Play It Again, Bob!
From the Department of No Brainers: You're an author with a 10-year Hollywood hot streak and your new manuscript features a retired but sensitive 60-something Mafia hit man who breaks down every time he hears La Bohème. Who you gonna call? Robert De Niro, naturally. CAA's Sally Willcox submitted Don Winslow's latest thriller, The Winter of Frankie Machine (Knopf, 2006) to the legendary goodfella's Tribeca Productions as an exclusive. Clearly De Niro liked what he read—he's now attached to produce and star, and has it for three studios: Paramount, Warner's and home-studio Universal. Should Frankie go to Hollywood, it would cap a busy season for Winslow. Actor Paul Walker and director John Herzfeld recently signed on for Millennium Films' adaptation of his The Death and Life of Bobby Z (Knopf, 1997). Jimmy Vines of the Vines Agency reps Winslow for lit. —J.A.
Boys Wanna Have Fun, Too
Why should girls have all the fun? Now that Fox 2000's adaptation of Lauren Weisberger's The Devil Wears Prada starring Anne Hathaway and Meryl Streep is halfway through production, development honchos are keeping their eyes out for the next big opportunity in assistant lit, gender be damned. Just sold to Little, Brown, David Bledin's Bank may just fit the bill. Based on the 24-year-old former investment banker's real-life experiences in Toronto, the debut novel follows a 20-something associate who quickly learns that sometimes a six-figure salary isn't worth the lack of sleep and overload of stress. Pitched in the vein of Adam Davies's The Frog King and Michael Lewis's Liar's Poker, the comedy is generating interest among several producers. Bledin is repped by Matt McGowan at Frances Goldin Literary Agency for lit and the Gersh Agency's Amy Schiffman for film. —M.K.
Hollywood on the Potomac
Clearly the town has a taste for the rough-and-tumble world of politics.
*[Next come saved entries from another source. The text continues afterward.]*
Simulation summary

1. trigonal ordered Si<sub>0.5</sub>Ge<sub>0.5</sub>S<sub>2</sub> (space group P-3m1), 1 + 1 superlattice: TM (remark: doubtful: it includes the strain energy of another functional's geometry) enthalpy of formation -0.53 eV/atom
2. tetragonal barium metatitanate: MS2 (remark: doubtful) calculated band-gap energy 2.13 eV [experiment: band gap = 3.05 eV (ceramic, 298 K)]
3. Sn2Zn2TeSSe2 (space group P3m1), 1 + 1 superlattice: HSE calculated band-gap energy 0.36 eV
4. orthorhombic Zr<sub>4</sub>Co<sub>4</sub>NiPd (space group Pmmn), 2 + 2 superlattice: BLYP (remark: doubtful: it includes the strain energy of another functional's geometry) enthalpy of formation -0.36 eV/atom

DFT results

tetragonal InZnAu<sub>14</sub> [P4/mmm, tetragonal] by DFT-r2SCAN => mean atoms-in-molecules (AIM) basin volume for Au 18.2 Å^3, mean atoms-in-molecules (AIM) basin volume for Zn 11.8 Å^3, mean atoms-in-molecules (AIM) basin volume for In 14.6 Å^3
Sr2MgMoO6 [Fm-3m] by DFT-r2SCAN => mean atoms-in-molecules (AIM) basin volume for Sr 16.0 Å^3, mean atoms-in-molecules (AIM) basin volume for Mg 4.3 Å^3, mean atoms-in-molecules (AIM) basin volume for Mo 8.1 Å^3, mean atoms-in-molecules (AIM) basin volume for O 13.1 Å^3
monoclinic PuLiK<sub>2</sub>Br<sub>6</sub> [P2<sub>1</sub>/c, monoclinic] by r2SCAN+U => mean atoms-in-molecules (AIM) basin volume for K 22.5 Å^3, mean atoms-in-molecules (AIM) basin volume for Li 4.2 Å^3, mean atoms-in-molecules (AIM) basin volume for Pu 21.3 Å^3, mean atoms-in-molecules (AIM) basin volume for Br 41.8 Å^3
monoclinic AgWP<sub>2</sub>O<sub>8</sub> [C2/m, monoclinic] by r2SCAN+U => mean atoms-in-molecules (AIM) basin volume for Ag 24.0 Å^3, mean atoms-in-molecules (AIM) basin volume for W 9.5 Å^3, mean atoms-in-molecules (AIM) basin volume for P 2.9 Å^3, mean atoms-in-molecules (AIM) basin volume for O 15.5 Å^3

First-principles data

formula, space group, case, functional, remark, result, experiment
monoclinic YInAlN₃, P2₁, -, MACE-MPA-0 (machine-learned potential), -, cell volume per atom 14.6 Å3/atom, -
orthorhombic Fe₂CoPtNi₄, Pmmm, strained +1.5% in shear between [100] and [010], LAK, -, magnetic moment 1.42 μB per atom, -
rhombohedral ZrSiO₄, R3̄m, -, MACE-MPA-0 (machine-learned potential), -, cell volume per atom 23.2 Å3/atom, ZrSiO4 (I41/amd): volume 10.91 Å³/atom (diffraction)
trigonal ordered In₀.₂₅Ga₀.₇₅S, P3m1, -, PBE+D3(BJ), -, formation energy -0.67 eV per atom, -
monoclinic ordered SnS₁.₅Se₀.₅, Pm, -, PBE+D3(BJ), doubtful, m_h* (harmonic average over directions) 0.734 m_e, -
trigonal Si₃Ge₂Sn, P3m1, -1% strain applied along the [11̄00] axis, PET-MAD-S 1.6 (machine-learned potential), -, cell volume per atom 23.1 Å3/atom, -
monoclinic Sr₂RuNbO₆, C2/m, under biaxial strain of -0.8% in the (001) plane, GGA-PBEsol, -, maximum first-shell Sr–neighbour separation r_max 3.062 angstrom; out-of-plane strain ε_⊥ for the (001) orientation 0.844 %, -
hexagonal Na₈InHg₃Pb₄, P6̄m2, -, GGA-PBE, -, lattice parameter a 5.253 angstrom; c-axis length 20.39 angstrom; D_calc 5.892 g/cc; average distance from each atom to its closest neighbor 3.207 angstrom; shortest Hg nearest-neighbour distance 3.033 angstrom; maximum first-shell Hg–neighbour separation r_max 3.692 angstrom, -
monoclinic MnCuB₈, C2/m, at 6 GPa, PET-OMat-S (machine-learned potential), -, cell volume per atom 7.6 Å3/atom, -
M-type YTaO₄, -, -, HSE06@PBE, -, "computed direct gap E_g,dir 6.045 eV", band gap 5.0 eV (transmittance)
rock-salt ZnSe, -, -, DFT-LDA, -, electronic density of states near the Fermi level (within about 0.2 eV) 0.343 states/eV per atom; average Fermi velocity 5.317 10⁵ m/s, -
cubic Ba₂ZrFeO₆, Fm3̄m, at 6 GPa, MACE-MPA-0 (machine-learned potential), -, cell volume per atom 13.6 Å3/atom, -
YNi2Si2, I4/mmm, -, DFT-LDA, -, computed E_g 0.00 eV, -
orthorhombic ZrTiTa₂Si₂, Amm2, -, DFT-LDA, -, formation energy -0.28 eV per atom, -
monoclinic RuPtCu₂Al₈, C2, -, SevenNet-l3i5 (machine-learned potential), -, minimum optical phonon frequency ω_min at the Γ point (imaginary modes negative) 62.59 cm^-1, -
hexagonal MgS, P6₃mc, under biaxial strain of +1.2% in the (0001) plane, DFT-LDA, -, cell volume per atom 22.2 Å3/atom, unstrained MgS (Fm-3m): volume 17.61 Å³/atom (diffraction)
B2 CsBr, -, at 4 GPa, PBE+D3(BJ), -, m_h* (harmonic average over directions) 0.870 m_e, -
trigonal Fe₃Co₂Mn, P3̄m1, "(0001) biaxial strain, ε_∥ = +1.5%, ε_⊥ = 0", revPBE, -, magnetic moment 2.19 μB per atom, -
Ti2Nb2VN5, I4mm, -1% biaxial strain in the (100) plane, BLYP, -, electronic density of states near the Fermi level (within about 0.2 eV) 0.569 states/eV per atom; half-trace of the in-plane stress tensor (compression negative) -4.393 GPa, -
NiTe, -, sheet, DFT-LDA, -, work function φ 4.65 eV, -
In2Ga3PAs4, R3m, at 6 GPa, HSE, -, computed E_g 1.29 eV, -
monoclinic MgGeO₂, Cm, -, rev-vdW-DF2, -, average distance from the Mg site to its 4 nearest neighbors 2.097 angstrom, -
cubic ZrN₂, Fm3̄m, at 6 GPa, PET-OMat-S (machine-learned potential), -, cell volume per atom 11.5 Å3/atom, -
orthorhombic LaHfNO₂, Pmma, at 3 GPa, GGA-PBEsol, -, cell volume per atom 13.6 Å3/atom, -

According to r2SCAN+rVV10, LaCo2As3 (space group Pmmn) has a volume of 17.5 Å³ per atom. According to r2SCAN meta-GGA, Cu5C2S (space group P1) has a volume of 12.6 Å³ per atom. According to DFT (PBEsol), Sc7HfO4N4 (space group P4/mmm) has a volume of 10.9 Å³ per atom. According to r2SCAN+U, AlVO2(BO3) (space group Cc) has a volume of 8.7 Å³ per atom. At the r2SCAN meta-GGA level, thallium ytterbium zinc chloride (TlYbZnCl7) (space group P-1) shows a volume of 28.8 Å³ per atom. According to r2SCAN+U, Mn2AlO2F3 (space group Pnma) has a volume of 11.7 Å³ per atom. At the r2SCAN meta-GGA level, iron vanadium oxide (Fe13V8O32) (space group C2/m) shows a volume of 10.8 Å³ per atom. At the r2SCAN+rVV10 level, hafnium ruthenium telluride (HfRu2Te6) (space group Pmn2_1) shows a volume of 25.3 Å³ per atom. According to r2SCAN+rVV10, CuSnOF7 (space group P-1) has a volume of 12.5 Å³ per atom. According to r2SCAN+rVV10, gallium chromium molybdenum telluride (GaCrMoTe4) (space group P4/nmm) has a volume of 28.4 Å³ per atom. At the DFT (PBEsol) level, cobalt palladium germanide (CoPdGe) (space group Cmcm) shows a volume of 13.2 Å³ per atom. According to r2SCAN+rVV10, ZnMn2SiS5 (space group Pmn2_1) has a volume of 19.9 Å³ per atom. At the r2SCAN+rVV10 level, GeTa2O7 (space group P2/c) shows a volume of 12.3 Å³ per atom. At the r2SCAN meta-GGA level, hafnium vanadium nitride (Hf2VN4) (space group P-1) shows a volume of 12.5 Å³ per atom. At the r2SCAN+rVV10 level, AuSiNS (space group C2/c) shows a volume of 16.8 Å³ per atom. According to r2SCAN+rVV10, chromium ruthenium telluride (CrRuTe3) (space group P-31c) has a volume of 23.0 Å³ per atom. At the r2SCAN meta-GGA level, lithium neodymium copper oxide (LiNdCu2O4) (space group P4_2/mmc) shows a volume of 11.4 Å³ per atom. According to r2SCAN meta-GGA, silver copper selenide (AgCuSe3) (space group C2/c) has a volume of 22.6 Å³ per atom. At the r2SCAN meta-GGA level, GdV intermetallic (space group P4/nmm) shows a volume of 23.7 Å³ per atom. At the r2SCAN+U level, zinc nickel zirconium oxide (ZnNi2ZrO5) (space group P2_1/c) shows a volume of 10.6 Å³ per atom. At the r2SCAN meta-GGA level, InRhTiO5 (space group P-1) shows a volume of 11.7 Å³ per atom. At the r2SCAN+U level, CeFeInCl6 (space group P42nm) shows a volume of 29.9 Å³ per atom. At the r2SCAN meta-GGA level, cobalt nickel germanide (CoNiGe) (space group P6_3/mmc) shows a volume of 11.5 Å³ per atom. At the r2SCAN meta-GGA level, potassium hafnium titanium telluride (K2HfTiTe4) (space group P2/m) (NSP calculation) shows a volume of 30.5 Å³ per atom. At the r2SCAN meta-GGA level, SrCuScF6 (space group P321) shows a volume of 14.1 Å³ per atom. At the r2SCAN meta-GGA level, Ta2Mn3Ge (space group P63/mmc) shows a volume of 13.9 Å³ per atom. At the r2SCAN+rVV10 level, scandium antimonide (ScSb2) (space group P4/nmm) shows a volume of 24.6 Å³ per atom. At the r2SCAN meta-GGA level, calcium molybdenum oxide (Ca3MoO5) (space group P2_1/c) shows a volume of 13.4 Å³ per atom. At the r2SCAN+rVV10 level, ordered AlSb0.5As0.5 (space group P-4m2) shows a volume of 25.8 Å³ per atom. As measured, TaON (P21/c) has a volume of 10.66 Å³/atom (diffraction). According to HSE06 hybrid DFT, TaON (space group Pca21) has a volume of 10.3 Å³ per atom. At the r2SCAN+U level, lanthanum manganese fluoride (LaMnF6) (space group P2_1/c) shows a volume of 13.8 Å³ per atom. According to HSE06 hybrid DFT, calcium vanadium rhenium oxide (CaV6Re4O24) (space group R-3) has a volume of 15.4 Å³ per atom.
Calculated properties

Bi2 Sb2 Se3 Te3 (Cm) was studied in r2SCAN+rVV10, where its calculated band gap equals 0.31 eV. Within DFT (PBEsol), the (11-20) surface of B2NP (R3m) (7.2 Å film) is found to have a valence band maximum below the vacuum level of 5.03 eV. Within WC, a (111)-oriented cubic SrF2 surface (thickness t = 16.6 Å) (remark: doubtful: it includes the strain energy of another functional's geometry) is found to have a specific surface energy of 0.36 J m⁻². Experiment gives it a surface energy of 0.42 J/m² (single crystal, (111) face, cleavage). Within DFT (PBEsol), the (110) surface of rock-salt ScBi (Fm-3m) (6.3 Å film) is found to have an electron work function of 4.07 eV.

{"compound": "K2CuVSe4(100) surface", "space_group": "Fddd", "system": "5.5 Å thick layer", "method": "DFT-LDA", "electron affinity [eV]": 3.97}
{"compound": "Ni3In4(001) surface", "space_group": "C2/m", "system": "14.7 Å thick layer", "method": "r2SCAN meta-GGA", "mean distance to the closest neighbouring atom [Å]": 2.563, "vertical distance between the film's topmost and bottommost nuclei [Å]": 12.93, "minimum nearest-neighbour distance [Å]": 2.481}
{"compound": "Ba4Ca2FeRuSe12", "space_group": "C2/m", "method": "DFT (PBEsol)", "remark": "doubtful: the cell and its end members may not have kept one structure", "E_mix (ref. Ba2CaRuSe6 and Ba2CaFeSe6, both I4/m) [meV per atom]": -3.268}
{"compound": "Mg2SnSiAs4(100) surface", "space_group": "I-4", "system": "12.0 Å thick layer", "method": "HISS", "calculated electronic band gap [eV]": 1.67}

First-principles data

1. Ba2BiIrO6 (100) (#148): r2SCAN surface energy γ 0.57 J m⁻²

magnesium antimonide (P-3m1) was studied in r2SCAN meta-GGA, where its volume per atom equals 26.2 A^3/atom. When it is measured, the volume is 26.18 Å³/atom (diffraction).
Li2TaBiO6 (R3) was studied in r2SCAN+rVV10, where its hole effective mass (harmonic mean over directions) equals 2.133 m0.
BaNiSn3 (I4mm) was studied in DFT (PBEsol), where its volume per atom equals 24.8 A^3/atom.
V2CSn (R-3m) was studied in SevenNet-0 (machine-learned potential), where its wavenumber of the lowest-lying optical phonon at the Brillouin zone centre (negative if imaginary) equals 92.10 1/cm.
Simulation summary

Crystal	Space group	System	Functional	Average outward displacement of the defect's nearest neighbors [Å]	Largest displacement of a host atom [Å]
Hf₂CO	R3̄m	V_O⁰ center, simulation box of 28 atoms	DFT (r2SCAN)	-0.031	0.088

DFT results

r2SCAN+rVV10 predicts that BaCd₂As₂ (#194) has an energy relative to competing phases of 20 meV/atom.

gaseous As(OEt) (name: ethoxoarsenic) was studied in ωB97M-V//ωB97X-D3(BJ) (remark: the singlet is spin-contaminated, so the true gap is probably about twice this), where its singlet–triplet electronic energy gap (E_S − E_T) equals 0.27 eV.
5-atom In cluster on the unpassivated (001) surface of β-Mo2N-type tetragonal W2N (lowest form found, unreacted with the surface) was studied in PBEsol (remark: the same calculation in r2SCAN+rVV10 missed its lab check; the surface is metastable, as it has a lower form), where its energy gain per atom on clustering of isolated adatoms (positive if clustering is favourable) equals -0.01 eV, its detachment energy of one atom to an isolated adatom equals 0.02 eV, its E_b/n relative to isolated gas-phase atoms (positive = bound) equals 3.50 eV and its splitting energy into 3-atom + 2-atom adsorbed clusters equals 0.39 eV.
Within rev-vdW-DF2, the reaction cyclo[C(CHCH2)CH(O)CHCHCHCH]* → cyclo[C(CHCH)CH(O)CHCHCHCH]* + H* on Ru(10-15) is found to have a d_TS(C-H), breaking bond of 1.69 angstrom, a rigid-slab imaginary frequency at the first-order saddle point, given as a positive number of 788 cm-1, a net atomic Bader charges summed over the adsorbate in the transition state of -1.21 e and a ZPE correction to the forward barrier of -0.22 eV.
An O atom (bonded to 3 In and 1 Zn; 3.68 Å from the defect) at an O vacancy (charge +2; the missing O was bonded to 1 In and 3 Zn; nearest metals Zn at 2.0 Å, Zn at 2.3 Å, In at 2.6 Å, Zn at 2.7 Å and Zn at 3.3 Å) in amorphous In-Zn oxide (In:Zn = 1:3) was studied in r2SCAN (remark: such values missed their lab check; a learned potential made the glass), where its NQCC C_Q for ¹⁷O equals 3.58 MHz and its EFG asymmetry parameter η equals 0.65.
Simulation summary

At the PBE level, Ge1 O4 Sn1 in Cmmm, #65 ([100] axis strained uniaxially by -0.8%) shows a volume of 11 Å³/atom.
At the GFN1-xTB (tight binding) level, Si5 Sn3 in P4̄3m, #215 shows a volume of 26 Å³/atom.
According to LDA, BiGe2InTe5 in P3m1 has a volume of 29 Å³/atom.
At the PBEsol level, Pt2Ag2AlAs in P4mm shows a volume of 17 Å³/atom.
At the PBEsol level, O4 Si1 Ti1 in Cmmm, #65 shows a volume of 9 Å³/atom.
According to r²SCAN, Li1 Pt2 Zn1 in P4/mmm, #123 has a volume of 13 Å³/atom.
At the rVV10 level, Ga1 S1 Se1 Tl1 in P6̄m2, #187 ([112̄0] axis strained uniaxially by +1%) shows a volume of 27 Å³/atom.
According to PBE, ZrTi2N3 in Immm (+0.5% biaxial strain in the (010) plane) has a volume of 11 Å³/atom.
DFT results

CaMg2I6 in C2/m, #12; r2SCAN+rVV10; formation energy: -1.42 eV/atom
Rb3Tl3MgCl8 in R-3m; r2SCAN+rVV10; formation energy: -1.81 eV/atom
Zr2AlSe in Cmcm, #63; r²SCAN; formation energy: -1.03 eV/atom
Y4P2SeS in P2/m, #10; r²SCAN; formation energy: -2.09 eV/atom
Sr3Ca5Mn7TiO24 in Cm; r2SCAN+U; formation energy: -2.63 eV/atom
Ti6IrPt in Pm-3, #200; r²SCAN; formation energy: -0.66 eV/atom
SrCaI2Br2 in C2/m; r2SCAN+rVV10; formation energy: -2.10 eV/atom
alpha-VTeO4 in P21/c, #14; r2SCAN+U+rVV10; formation energy: -1.82 eV/atom
BaCa2Mg2In2 in R-3m; r²SCAN; formation energy: -0.38 eV/atom
MoPt12Ga3 in P4/mmm, #123; r²SCAN; formation energy: -0.42 eV/atom
HgMnPoO6 in P312, #149; r²SCAN; formation energy: -1.02 eV/atom
La2PdZnAs2O2 in P-4m2, #115; r²SCAN; formation energy: -2.03 eV/atom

| Compound | Symmetry | System | lab value | Method | Remark | Computed E_g [eV] |
|---|---|---|---|---|---|---|
| sodium cadmium gallium selenide NaCd2GaSe4 | I-4 | - | - | hybrid DFT (HSE06) | - | 1.94 |
| magnesium gallium selenide | P-42m | - | MgGa2Se4 (defect chalcopyrite-like, tetragonal, I-4): band gap = 2.96 eV (powder, 300 K, UV-Vis-NIR diffuse reflectance) | HISS | - | 2.71 |
| Cd7S5SeTe | R3m | - | - | hybrid DFT (HSE06) | - | 0.00 |
| Ba2GeSnZn2 | P-6m2 | - | - | hybrid DFT (HSE06) | - | 0.00 |
| yttrium platinum palladium silicide Y2Pt3PdSi2 | P3m1 | - | - | TM | - | 0.00 |
| Ru-Ag compound RuAg3 | P-6m2 | at the lattice parameters of RuRh3 | - | HISS | - | 0.00 |
| TiPt2Se6 | P-3m1 | at 8 GPa | - | MGGAC | - | 0.00 |
| Al5As2InN4 | R3 | +1.6% equibiaxial strain in (0001) | - | DFT (r2SCAN) | - | 1.14 |
| Ta-W-Ru compound Ta2WRu2 | I4mm | at the lattice parameters of Ta2WMo2 | - | DFT (r2SCAN) | - | 0.00 |
| BeMn4Se2Te3 | Cm | - | - | hybrid DFT (HSE06) | not the ground state | 1.52 |
| Sr-Ag-Al-Sn compound Sr6Ag3AlSn2 | C2 | - | - | sX-LDA | - | 0.00 |
| GeIn4S3 | I4/mmm | +2% uniaxial strain parallel to [100] | - | hybrid DFT (HSE06) | - | 0.00 |
| indium bismuth antimonide In4BiSb3 | P-43m | - | - | vdW-DF2 | - | 0.00 |
| barium copper zinc germanide Ba2CuZnGe2 | P-6m2 | at the lattice parameters of Ba2CuZnSn2 | - | DFT (PBEsol) | - | 0.00 |
| MgZnS2 | R3m | -3% biaxial strain in the (0001) plane | - | AM05 | - | 2.53 |
| Al4GaN2P3 | I-4m2 | +1.6% equibiaxial strain in (001) | - | HISS+SOC | - | 1.16 |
Calculated properties

PET-MAD-S 1.6 (machine-learned potential) gives 4H-carborundum in P63mc (starting from the P63mc structure) a total-energy difference E − E_Cm of -292.6 meV per atom.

compound; symmetry; functional; remark; formation energy referenced to the P-3m1 phases of NaCu4S4 and NaCu4O4 [meV atom⁻¹]
NaCu4S3O; P3m1; MACE-MPA-0 (machine-learned potential); doubtful: the cell and its end members may not have kept one structure; 27.98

1. alpha-Zr2N2S: r2SCAN+rVV10 calculated density 5.56 g/cm3, energy relative to competing phases 11 meV per atom, cohesive energy of the solid 6.95 eV/atom
2. NaVO2(OH)2 in Fdd2, gap: HSE06, wavelength: 589, thickness: 500: r2SCAN with independent particles and HSE06's gap, at long wavelengths index of refraction n(λ → ∞) at the independent-particle level 1.78, independent-particle birefringence Δn in the long-wavelength limit 0.126
3. as-grown Si:Ga (Ga concentration 10^19.45 cm⁻³, growth at 900 °C): VASP (PBEsol with hybrid band edges) (remark: in holes, at the solubility limit) log₁₀ of the upper limit on doping in cm⁻³ 19.47
4. ZrNi4P2 in P42/mnm: r2SCAN meta-GGA calculated density 7.64 g/cm3, energy relative to competing phases -20 meV per atom, cohesive energy of the solid 5.29 eV/atom, DOS at E_F 0.82 per eV per atom
5. KCu2Se2 in I4/mmm: GGA-PBE V/N 22 Å3/atom; vs measured: KCu2Se2 (Fmmm): volume = 21.91 Å³/atom (diffraction)
6. TiNbMoB6 in Cm: r2SCAN meta-GGA calculated density 6.32 g/cm3, energy relative to competing phases 54 meV per atom, cohesive energy of the solid 6.70 eV/atom, DOS at E_F 0.34 per eV per atom
7. ordered Hg0.5Zn0.5O in R-3m: r2SCAN+rVV10 calculated density 9.34 g/cm3, energy relative to competing phases 49 meV per atom, cohesive energy of the solid 3.04 eV/atom
8. ErScOS2 in P4/nmm: r2SCAN meta-GGA calculated density 5.28 g/cm3
9. LaCuPb in P63/mmc: r2SCAN+rVV10 V/N 25 Å3/atom
10. RuSi4P4 in P1, (101) surface: HSE06, with the vacuum from r2SCAN+rVV10 HSE06 ionisation potential (IP) 5.92 eV, EA (HSE06) 3.69 eV
11. Zn-doped GaAs (10^19.7 cm⁻³) grown at 1000 °C with an anion share of 0.6: HSE (33% exact exchange) defect energies in mass action log10 hole carrier concentration (cm-3) 19.70, supersaturation of the dopant -0.326 eV
12. Zn-doped GaSb (10^19.6 cm⁻³) grown at 600 °C with an anion share of 0.5: HSE (33% exact exchange) defect energies in mass action log10 hole carrier concentration (cm-3) 19.60, base-10 logarithm of the compensating charge per cubic centimeter 13.77, supersaturation of the dopant -0.435 eV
DFT results

ordered Hg0.5Zn0.5S0.5Te0.5 (space group R3m) | DFT-PBE | cell length a: 4.309 Å | cell length c: 20.91 Å | density: 6.306 g/cm³ | average nearest-neighbor distance: 2.491 Å | shortest Te–neighbor distance in the first coordination shell: 2.654 Å | maximum distance from Te to its first-shell neighbors: 2.831 Å
ordered Mg0.4Cd0.2Hg0.4Te (space group I-4m2), ε_biax = +1.5% in the (110) plane | DFT (LDA) | cell length a: 4.549 Å | cell length c: 32.26 Å | density: 5.975 g/cm³ | average nearest-neighbor distance: 2.783 Å | shortest Hg–neighbor distance in the first coordination shell: 2.801 Å | maximum distance from Hg to its first-shell neighbors: 2.804 Å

Computed values

| formula | system | theory | remark | ¹⁷O QCC (C_Q) [MHz] |
|---|---|---|---|---|
| InGaZnO4 quenched into the amorphous state at 3 K ps⁻¹ | O atom (bonded to 1 In, 1 Ga and 2 Zn; 3.78 Å from the defect) at interstitial H (charge +1; as a hydroxyl; nearest metals In at 2.3 Å, Zn at 2.4 Å, Zn at 2.4 Å, Ga at 2.7 Å and In at 2.8 Å) | HSE06 on r²SCAN geometries | such values missed their lab check; a learned potential made the glass; includes a lasting rearrangement of the glass | -2.64 |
DFT results

* wurtzite-type ZnO with lithium substituted on 8.33% and aluminum on 8.33% of the cation sites, fully relaxed, single Zn₄₀Li₄Al₄O₄₈ SQS, single domain: HSE06 (remark: not checked against measurements) stiffness tensor element c11 199 GPa, stiffness tensor element c12 107 GPa, stiffness tensor element c13 90 GPa, stiffness tensor element c33 188 GPa, stiffness tensor element c44 43 GPa
* amorphous indium gallium zinc oxide with an atomic ratio of In:Ga:Zn = 10:1:1, In atom (bonded to 6 O; 3.73 Å from the defect) at an O vacancy holding one H (charge +1; as H on metal; the missing O was bonded to 4 In; nearest metals In at 2.1 Å, In at 2.2 Å, In at 2.3 Å, In at 2.6 Å and In at 3.5 Å): r2SCAN (remark: not checked against measurements; a learned potential made the glass; without the cell's charged background, about 0.2 eV higher per unit of positive charge; with the core hole its sign may differ) initial-state In 1s core-level binding energy shift relative to the In average in the defect-free film 0.18 eV, initial-state ΔBE(In 1s) vs. the same atom without the defect 0.00 eV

There's The West Wing and this season's surprise hit Commander-in-Chief, of course, while on the feature side, there's Sammy's Hill (Hyperion, 2004), Kristin Gore's inside-the-beltway novel. Now comes Dog Days(Riverhead, Jan.) by D.C. journalist— turned—Wonkette blogger Ana Marie Cox, on submission from CAA's Shari Smiley. The novel follows 28-year-old campaign staffer Melanie Thorton as she juggles a blossoming romance with a political scandal that threatens to derail her candidate's presidential bid. Cox is in good hands: Smiley recently sold The Washingtonienne, the debut novel by fellow D.C. blogger Jessica Cutler, to HBO, with Sarah Jessica Parker producing. Gary Morris of the David Black Literary Agency reps Cox for lit. —J.A.
Briefs...
With at least four Katrina books already under contract, producers interested in bringing one of the U.S.'s most devastating natural disasters to the big screen have no shortage of literary source material. Question is, does Hollywood care? While one studio exec claims, "If a writer came to us with an interesting take, we'd be interested," others say Katrina is better suited for television. "It's not 9/11," says another. "It won't have the same impact on the public consciousness." Immediately after 9/11, many industry insiders speculated that it would take years before audiences could handle such raw subject matter. Universal, Paramount and Sony all have 9/11 projects in the works. —J.A.